We recall the sun and recall our nights on different occasions, in different circumstances.
'Auden preferred to err in the opposite direction, by presenting himself as less than he was.'
Could modernism have failed to catch on (to whatever extent it did in the various arts) in philosophy for as dumb a reason as philosophy's already thinking it had a 'modern' in the early modern revival of philosophy, and its occupying itself constantly ever since with a task of 'making it new' (i.e., sustaining or overthrowing that revival)?
(Plus all the internal reasons like, guh.)
Read/write culture, the paper kind, is, of course, an outgrowth (thanks to technological innovation) of listen/speak culture. And both are manifestations of do/think culture.
Traditionally, philosophy identifies itself with (as) do/think culture against (what has become) a do-only culture. Or sometimes, with think-only culture.
Academic philosophy can be defined by its cultural institutions: by the particular ways in which it is, or falls short of being, read/write, listen/speak, and do/think. They are restrictive and rigid, and some of the main things you learn when you are 'trained' to be an academic philosopher involve, not how to thrive within these forms of culture (nobody teaches you that), but what is required or not permitted of the participants. This involves who speaks and who listens, and who writes and who reads, about what and how and when.
(Socrates would just bump into you on the street, and ask away.)
I grew up in an internet culture that was more read/write (in its specific ways, which thanks to technological innovation also transposed certain aspects of listen/speak culture) than the one we have now. Internet place and internet time have changed. And so has internet sociability, in which its read/write culture grew.
That internet culture was not exclusively academic, in the sense of being housed largely in institutions of higher education (or, in my case in 1992, high school)—it was just as much populated by hobbyists and engineers. So, by many people for whom what they did was a kind of thinking, the kind of thinking that is doing: trying, solving, building, tinkering. To my mind, that culture of cooperation, experimentation, and know-how carried over into the adjacent culture culture. You can sometimes still find its remnants on the internet, if you look.

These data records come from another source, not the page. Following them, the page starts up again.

Learned estimates of DFT results for possibly hypothetical materials (not calculations)

When amorphous La0.6Zr0.4O1.24N0.31 on GaN is calculated with ML-r2SCAN with hybrid band edges (remark: a learned potential made the glass; this method failed a lab check), the CBO (barrier for electrons) is 1.28 eV.
We ran ML-r2SCAN with hybrid band edges on amorphous Ho0.8Al0.2O1.5 on 4H-SiC (remark: a learned potential made the glass; this method failed a lab check; 4f levels left out) and found that its CBO (barrier for electrons) is 0.23 eV.
When the Ti0.8Y0.2O1.9/In2AsP interface is calculated with ML-r2SCAN with hybrid band edges (remark: a learned potential made the glass; this method failed a lab check), the CBO (barrier for electrons) is 1.76 eV.
When the Dy0.7Tm0.3O1.5/4H-SiC interface is calculated with ML-r2SCAN with hybrid band edges (remark: a learned potential made the glass; this method failed a lab check; 4f levels left out), the CBO (barrier for electrons) is -0.19 eV.
We ran ML-r2SCAN with hybrid band edges, after melting in r2SCAN on amorphous Si0.6Zr0.4O1.8 on Si (remark: this method failed a lab check) and found that its CBO (barrier for electrons) is 1.98 eV.
We ran ML-r2SCAN with hybrid band edges on the Ti0.8Ga0.2O1.9/4H-SiC interface (remark: a learned potential made the glass; this method failed a lab check) and found that its CBO (barrier for electrons) is -0.25 eV.
When the Pr2O3/GaN interface is calculated with ML-r2SCAN with hybrid band edges (remark: a learned potential made the glass; this method failed a lab check; 4f levels left out), the CBO (barrier for electrons) is 1.36 eV.
We ran ML-r2SCAN with hybrid band edges on the Ba0.9Sc0.1O1.05/GaN interface (remark: a learned potential made the glass; this method failed a lab check) and found that its CBO (barrier for electrons) is 0.85 eV.
When the La0.7Gd0.3O1.29N0.14/4H-SiC interface is calculated with ML-r2SCAN with hybrid band edges (remark: a learned potential made the glass; this method failed a lab check), the CBO (barrier for electrons) is -0.08 eV.
We ran ML-r2SCAN with hybrid band edges on the Mg0.7Nd0.3O1.15/4H-SiC interface (remark: a learned potential made the glass; this method failed a lab check; 4f levels left out) and found that its CBO (barrier for electrons) is -0.05 eV.
We ran ML-r2SCAN with hybrid band edges on the Al0.8P0.2O1.7/MoTe2 monolayer interface (remark: a learned potential made the glass; this method failed a lab check) and found that its CBO (barrier for electrons) is 1.74 eV.
When the AlInO3/4H-SiC interface is calculated with ML-r2SCAN with hybrid band edges (remark: a learned potential made the glass; this method failed a lab check), the CBO (barrier for electrons) is -1.37 eV.
When the Hf0.8Al0.2O1.9/MoS2 monolayer interface is calculated with ML-r2SCAN with hybrid band edges (remark: a learned potential made the glass; this method failed a lab check), the CBO (barrier for electrons) is 2.36 eV.
We ran ML-r2SCAN with hybrid band edges on the Al0.8Si0.2O0.64N0.64/Si interface (remark: a learned potential made the glass; this method failed a lab check) and found that its CBO (barrier for electrons) is 1.26 eV.
When amorphous Si0.9P0.1O1.76N0.2 on 4H-SiC is calculated with ML-r2SCAN with hybrid band edges (remark: a learned potential made the glass; this method failed a lab check), the CBO (barrier for electrons) is 3.11 eV.
We ran ML-r2SCAN with hybrid band edges on the Hf0.9Al0.1O1.95/GaSb interface (remark: a learned potential made the glass; this method failed a lab check) and found that its CBO (barrier for electrons) is 2.36 eV.
We ran ML-r2SCAN with hybrid band edges on the Ta0.7Y0.3O2.2/InP interface (remark: a learned potential made the glass; this method failed a lab check) and found that its CBO (barrier for electrons) is 2.13 eV.
We ran ML-r2SCAN with hybrid band edges on the GeO1.22N0.52/GaN interface (remark: a learned potential made the glass; this method failed a lab check) and found that its CBO (barrier for electrons) is 0.66 eV.
We ran ML-r2SCAN with hybrid band edges on the Ta0.8Lu0.2O2.3/GaN interface (remark: a learned potential made the glass; this method failed a lab check) and found that its CBO (barrier for electrons) is 1.42 eV.
We ran ML-r2SCAN with hybrid band edges on the Ga0.9Ta0.1O1.6/WS2 monolayer interface (remark: a learned potential made the glass; this method failed a lab check) and found that its CBO (barrier for electrons) is 0.01 eV.
When the Y0.8Hf0.2O1.6/WSe2 monolayer interface is calculated with ML-r2SCAN with hybrid band edges (remark: a learned potential made the glass; this method failed a lab check), the CBO (barrier for electrons) is 2.64 eV.
We ran ML-r2SCAN with hybrid band edges on the La0.9Al0.1O1.5/WSe2 monolayer interface (remark: a learned potential made the glass; this method failed a lab check) and found that its CBO (barrier for electrons) is 3.10 eV.
We ran ML-r2SCAN with hybrid band edges on the Ca0.8Nb0.2O1.11N0.12/GaAs interface (remark: a learned potential made the glass; this method failed a lab check) and found that its CBO (barrier for electrons) is 1.46 eV.
When the Sr0.8Nb0.2O1.3/GaN interface is calculated with ML-r2SCAN with hybrid band edges (remark: a learned potential made the glass; this method failed a lab check), the CBO (barrier for electrons) is 1.41 eV.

Si$_{1-x}$Ge$_{x}$ (x = 0.90625)/Si$_{0.71875}$Ge$_{0.21875}$Sn$_{0.0625}$ heterojunction, (001) orientation, at the in-plane lattice constant of GaAs by ML-HSE06 + SOC (remark: this method failed a lab check) => ΔE$_{c}$ (Si$_{0.71875}$Ge$_{0.21875}$Sn$_{0.0625}$ relative to Si$_{0.09375}$Ge$_{0.90625}$) -0.41 eV
In$_{x}$Ga$_{1-x}$As (x = 0.4375)/Hg$_{0.0625}$Cd$_{0.9375}$S$_{0.3125}$Se$_{0.6875}$ heterojunction, (110) orientation, at the in-plane lattice constant of InP by ML-HSE06 + SOC (remark: this method failed a lab check) => ΔE$_{c}$ (Hg$_{0.0625}$Cd$_{0.9375}$S$_{0.3125}$Se$_{0.6875}$ relative to In$_{0.4375}$Ga$_{0.5625}$As) -0.02 eV
Hg0.5625Cd0.4375S/Al0.4375Ga0.5625As0.4375P0.5625 on GaAs(001) by ML-HSE06 + SOC (remark: this method failed a lab check) => ΔE$_{c}$ (Al$_{0.4375}$Ga$_{0.5625}$As$_{0.4375}$P$_{0.5625}$ relative to Hg$_{0.5625}$Cd$_{0.4375}$S) 1.26 eV
In0.25Ga0.75As0.4375P0.5625/ZnS0.1875Se0.8125 on GaAs(110) by ML-HSE06 + SOC (remark: this method failed a lab check) => ΔE$_{c}$ (ZnS$_{0.1875}$Se$_{0.8125}$ relative to In$_{0.25}$Ga$_{0.75}$As$_{0.4375}$P$_{0.5625}$) -0.01 eV
GaP$_{1-x}$Sb$_{x}$ (x = 0.625)/In$_{x}$Ga$_{1-x}$As (x = 0.6875) heterojunction, (001) orientation, at the in-plane lattice constant of InP by ML-HSE06 + SOC (remark: this method failed a lab check) => ΔE$_{c}$ (In$_{0.6875}$Ga$_{0.3125}$As relative to GaP$_{0.375}$Sb$_{0.625}$) -0.80 eV
GaP/ZnSe$_{1-x}$Te$_{x}$ (x = 0.1875) heterojunction, (001) orientation, at the in-plane lattice constant of In$_{0.625}$Al$_{0.375}$P by ML-HSE06 + SOC (remark: this method failed a lab check) => ΔE$_{c}$ (ZnSe$_{0.8125}$Te$_{0.1875}$ relative to GaP) 0.17 eV
In$_{0.0625}$Al$_{0.75}$Ga$_{0.1875}$N/Al$_{x}$Ga$_{1-x}$N (x = 0.75) heterojunction, (10$\bar{1}$0) orientation, at the in-plane lattice constant of AlN by ML-HSE06 + SOC (remark: this method failed a lab check) => ΔE$_{c}$ (Al$_{0.75}$Ga$_{0.25}$N relative to In$_{0.0625}$Al$_{0.75}$Ga$_{0.1875}$N) 0.27 eV
In0.3125Ga0.6875As/In0.5625Al0.4375P on AlAs0.6875P0.3125(001) by ML-HSE06 + SOC (remark: this method failed a lab check) => ΔE$_{c}$ (In$_{0.5625}$Al$_{0.4375}$P relative to In$_{0.3125}$Ga$_{0.6875}$As) 0.41 eV
InAs/In$_{0.1875}$Al$_{0.8125}$As$_{0.1875}$Sb$_{0.8125}$ heterojunction, (001) orientation, at the in-plane lattice constant of InP by ML-HSE06 + SOC (remark: this method failed a lab check) => ΔE$_{c}$ (In$_{0.1875}$Al$_{0.8125}$As$_{0.1875}$Sb$_{0.8125}$ relative to InAs) 1.07 eV
In$_{x}$Ga$_{1-x}$As (x = 0.8125)/In$_{0.6875}$Al$_{0.3125}$As$_{0.375}$P$_{0.625}$ heterojunction, (001) orientation, at the in-plane lattice constant of AlP by ML-HSE06 + SOC (remark: this method failed a lab check) => ΔE$_{c}$ (In$_{0.6875}$Al$_{0.3125}$As$_{0.375}$P$_{0.625}$ relative to In$_{0.8125}$Ga$_{0.1875}$As) 0.50 eV
In$_{x}$Al$_{1-x}$As (x = 0.625)/In$_{0.375}$Al$_{0.625}$As$_{0.75}$P$_{0.25}$ heterojunction, (001) orientation, at the in-plane lattice constant of InP by ML-HSE06 + SOC (remark: this method failed a lab check) => ΔE$_{c}$ (In$_{0.375}$Al$_{0.625}$As$_{0.75}$P$_{0.25}$ relative to In$_{0.625}$Al$_{0.375}$As) 0.44 eV
In$_{0.625}$Al$_{0.375}$As$_{0.6875}$Sb$_{0.3125}$/In$_{x}$Ga$_{1-x}$Sb (x = 0.0625) heterojunction, (001) orientation, at the in-plane lattice constant of GaSb by ML-HSE06 + SOC (remark: this method failed a lab check) => ΔE$_{c}$ (In$_{0.0625}$Ga$_{0.9375}$Sb relative to In$_{0.625}$Al$_{0.375}$As$_{0.6875}$Sb$_{0.3125}$) 0.28 eV
GaP/Hg$_{0.4375}$Zn$_{0.125}$Mg$_{0.4375}$S$_{0.75}$Te$_{0.25}$ heterojunction, (110) orientation, at the in-plane lattice constant of GaAs by ML-HSE06 + SOC (remark: this method failed a lab check) => ΔE$_{c}$ (Hg$_{0.4375}$Zn$_{0.125}$Mg$_{0.4375}$S$_{0.75}$Te$_{0.25}$ relative to GaP) -0.60 eV
GaAs$_{1-x}$Sb$_{x}$ (x = 0.9375)/In$_{x}$Al$_{1-x}$P (x = 0.8125) heterojunction, (001) orientation, at the in-plane lattice constant of InAs by ML-HSE06 + SOC (remark: this method failed a lab check) => ΔE$_{c}$ (In$_{0.8125}$Al$_{0.1875}$P relative to GaAs$_{0.0625}$Sb$_{0.9375}$) -0.16 eV
InAs$_{1-x}$P$_{x}$ (x = 0.25)/InAs$_{1-x}$P$_{x}$ (x = 0.375) heterojunction, (001) orientation, at the in-plane lattice constant of Si by ML-HSE06 + SOC (remark: this method failed a lab check) => ΔE$_{c}$ (InAs$_{0.625}$P$_{0.375}$ relative to InAs$_{0.75}$P$_{0.25}$) 0.06 eV
AlP/GaAs$_{1-x}$P$_{x}$ (x = 0.1875) heterojunction, (001) orientation, at the in-plane lattice constant of In$_{0.1875}$Ga$_{0.8125}$P by ML-HSE06 + SOC (remark: this method failed a lab check) => ΔE$_{c}$ (GaAs$_{0.8125}$P$_{0.1875}$ relative to AlP) 0.59 eV
In$_{x}$Ga$_{1-x}$As (x = 0.9375)/Al$_{x}$Ga$_{1-x}$As (x = 0.9375) heterojunction, (001) orientation, at the in-plane lattice constant of InP by ML-HSE06 + SOC (remark: this method failed a lab check) => ΔE$_{c}$ (Al$_{0.9375}$Ga$_{0.0625}$As relative to In$_{0.9375}$Ga$_{0.0625}$As) 0.82 eV
In$_{x}$Al$_{1-x}$As (x = 0.75)/Al$_{0.25}$Ga$_{0.75}$As$_{0.625}$Sb$_{0.375}$ heterojunction, (001) orientation, at the in-plane lattice constant of InP by ML-HSE06 + SOC (remark: this method failed a lab check) => ΔE$_{c}$ (Al$_{0.25}$Ga$_{0.75}$As$_{0.625}$Sb$_{0.375}$ relative to In$_{0.75}$Al$_{0.25}$As) 0.42 eV
Hg0.125Mg0.875Se/AlAs0.75Sb0.25 on InP(001) by ML-HSE06 + SOC (remark: this method failed a lab check) => ΔE$_{c}$ (AlAs$_{0.75}$Sb$_{0.25}$ relative to Hg$_{0.125}$Mg$_{0.875}$Se) 0.30 eV
ZnSe/Hg0.375Zn0.625S on InP(001) by ML-HSE06 + SOC (remark: this method failed a lab check) => ΔE$_{c}$ (Hg$_{0.375}$Zn$_{0.625}$S relative to ZnSe) -0.68 eV
In$_{x}$Ga$_{1-x}$As (x = 0.6875)/In$_{x}$Ga$_{1-x}$P (x = 0.75) heterojunction, (001) orientation, at the in-plane lattice constant of InP by ML-HSE06 + SOC (remark: this method failed a lab check) => ΔE$_{c}$ (In$_{0.75}$Ga$_{0.25}$P relative to In$_{0.6875}$Ga$_{0.3125}$As) 0.47 eV
GaAs/In$_{0.3125}$Al$_{0.5}$Ga$_{0.1875}$P heterojunction, (001) orientation, at the in-plane lattice constant of AlSb by ML-HSE06 + SOC (remark: this method failed a lab check) => ΔE$_{c}$ (In$_{0.3125}$Al$_{0.5}$Ga$_{0.1875}$P relative to GaAs) 0.47 eV
In$_{x}$Ga$_{1-x}$As (x = 0.125)/In$_{0.1875}$Ga$_{0.8125}$As$_{0.4375}$P$_{0.5625}$ heterojunction, (001) orientation, at the in-plane lattice constant of GaAs by ML-HSE06 + SOC (remark: this method failed a lab check) => ΔE$_{c}$ (In$_{0.1875}$Ga$_{0.8125}$As$_{0.4375}$P$_{0.5625}$ relative to In$_{0.125}$Ga$_{0.875}$As) 0.28 eV
In$_{0.125}$Ga$_{0.875}$As$_{0.1875}$Sb$_{0.8125}$/Al$_{x}$Ga$_{1-x}$Sb (x = 0.625) heterojunction, (001) orientation, at the in-plane lattice constant of GaSb by ML-HSE06 + SOC (remark: this method failed a lab check) => ΔE$_{c}$ (Al$_{0.625}$Ga$_{0.375}$Sb relative to In$_{0.125}$Ga$_{0.875}$As$_{0.1875}$Sb$_{0.8125}$) 0.72 eV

More recent developments are less sociable. And, I think, just plain stupid about culture. Indifferent to its realities. The most effective learning management system is talking about books and then writing. The most effective classroom management technique is being a person.
(How long before teachers start calling themselves 'learning managers'? Like Socrates, one of the greatest learning managers ever to exist, who ironically denied that he ever learning-managed anyone.)